**Work item**:
Set down a word-for-word copy of the data below, limited to the lines from the first through the line with "K, diffuse reflectance)".

**The records**:
Formula	Symmetry	System	Functional	Remark	Result	measured
HfO2	P42/nmc	(100) surface, 5.3 Å film	PBE0@PBE	-	computed minimum direct energy gap 4.826 eV	bulk HfO2 (monoclinic, P21/c): smallest direct gap = 5.61 eV (powder, 300 K, diffuse reflectance)
tetragonal BiIn	P4/nmm	-	DFT-PBEsol	-	density of electronic states g(E) within roughly 0.4 eV on either side of the Fermi level 0.341 states/eV per atom	-
tetragonal Ti$_{2}$SrBaO$_{6}$	I4mm	-	PBE+U	-	volume per atom 12.8 Å³/atom	-
rhombohedral In$_{2}$PAs	R3m	neutral As vacancy (site 2 of 2), 32-atom cell, chemical potentials of the pure elements	PET-OMat-S (machine-learned potential)	-	defect formation enthalpy ΔH$_{f}$ 2.10 eV	-
rhombohedral GeCr$_{2}$SiSe$_{6}$	R3	-	DFT (r2SCAN)	-	magnetic moment per atom 0.60 μB per atom	-
tetragonal SiS$_{2}$ (110)	-	13.6 Å thick layer	PET-MAD-S 1.6 (machine-learned potential)	-	E$_{surf}$ 0.66 J/m²	-
trigonal Co$_{2}$Mn (0001)	P$\bar{3}$m1	5.9 Å thick layer	DFT (LDA)	doubtful	E$_{surf}$ 2.71 J/m²	-
rhombohedral Sn$_{2}$GeSi	R3m	-	DFT (r2SCAN)	-	density of electronic states g(E) within roughly 0.2 eV on either side of the Fermi level 0.154 states/eV per atom; average band velocity magnitude at E$_{F}$ 4.880 10⁵ m/s	-
tetragonal YOCl (101)	P4/nmm	13.2 Å thick layer	DFT (LDA)	-	average distance from each atom to its closest neighbor 2.386 angstrom; vertical distance between the film's topmost and bottommost nuclei 14.28 angstrom; shortest interatomic distance d$_{min}$ 2.104 angstrom	-
tetragonal Rb$_{4}$HCl$_{3}$	P4/mmm	-	DFT-PBE	doubtful: it includes the strain energy of another functional's geometry	formation enthalpy -1.54 eV atom⁻¹	-
MgScAlO4	R3m	(11-20) surface, 6.5 Å film	DFT (r2SCAN)	-	ionisation energy 6.05 eV	-
monoclinic In$_{5}$PAs$_{4}$	Cm	substitutional Zn impurity at the In site (site 1 of 5), 10% Zn doping	DFT (r2SCAN)	-	cell length a 14.07 angstrom; b-axis length 4.242 angstrom; unit-cell edge length c 10.44 angstrom; mean distance between the dopant and its 4 nearest neighbours 2.448 angstrom; volumetric strain based on volume per atom -2.681 %	-
monoclinic YLa$_{5}$O$_{9}$	Cm	substitutional P impurity at the O site (site 1 of 9), 1 out of 18	DFT-PBEsol	-	substitution energy 6.10 eV	-
tetragonal Ti$_{2}$ZrN$_{3}$ (110)	I4/mmm	8.8 Å thick layer	DFT (LDA)	-	density of electronic states g(E) within roughly 0.2 eV on either side of the Fermi level 0.511 states/eV per atom	-
SnMn$_{3}$	-	film, in (0001) orientation,, thickness ≈ 8 Å, Ti substituted for the outermost Mn	DFT-PBEsol	-	magnetic moment per atom 0.46 μB per atom	-
trigonal WSeTe	P$\bar{3}$m1	two-dimensional (2D) nanosheet, 2-layer-thick film	PBE+D3(BJ)	-	electron band mass 0.52 mₑ	-
NbSe2	-	sheet	DFT-PBE	doubtful	density of electronic states g(E) within roughly 0.4 eV on either side of the Fermi level 0.711 states/eV per atom	-
rhombohedral BiSbTe$_{2}$Se	R3m	two-dimensional (2D) nanosheet, 1-layer slab	HSE06@PBE	doubtful	electron affinity (EA) 4.47 eV	-
B4N3P	Cm	(010) surface, 5.5 Å film	DFT (r2SCAN)	doubtful: the cells may differ in a second way, such as a distortion that only some of them made, so their differences needn't come from the stated change	ionisation energy 5.93 eV	-
Ni2AuSn	Fm-3m	(110) surface, 6.5 Å film	DFT-PBEsol	-	work function 4.90 eV	-
15R-SiC	R3m	neutral Si vacancy (site 2 of 5), Si-rich limit, 70-atom supercell	WC	doubtful: it includes the strain energy of another functional's geometry	defect formation enthalpy ΔH$_{f}$ 8.24 eV	-
orthorhombic AlIn$_{3}$Sb$_{3}$As	Pmmm	substitutional Cd impurity at the In site (site 2 of 2), 8.33% Cd doping	DFT-PBE	-	cell length a 4.051 angstrom; b-axis length 5.908 angstrom; unit-cell edge length c 8.854 angstrom; mean distance between the dopant and its 6 nearest neighbours 3.059 angstrom; volumetric strain based on volume per atom -0.111 %	-
Mg2Zn2SSe3	P3m1	P substituting for S, 1 in 4	PBEsol+D3(BJ)	doubtful: the moment doesn't fit the electron count, so bands are partly filled on this k-mesh	total magnetization of the cell 0.757 Bohr magnetons; maximum atom-resolved spin moment 0.166 Bohr magnetons	-
zinc-blende GaN (110)	F$\bar{4}$3m	6.4 Å thick layer	WC	doubtful: it includes the strain energy of another functional's geometry	E$_{surf}$ 1.99 J/m²	-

**Task answer**:
Formula	Symmetry	System	Functional	Remark	Result	measured
HfO2	P42/nmc	(100) surface, 5.3 Å film	PBE0@PBE	-	computed minimum direct energy gap 4.826 eV	bulk HfO2 (monoclinic, P21/c): smallest direct gap = 5.61 eV (powder, 300 K, diffuse reflectance)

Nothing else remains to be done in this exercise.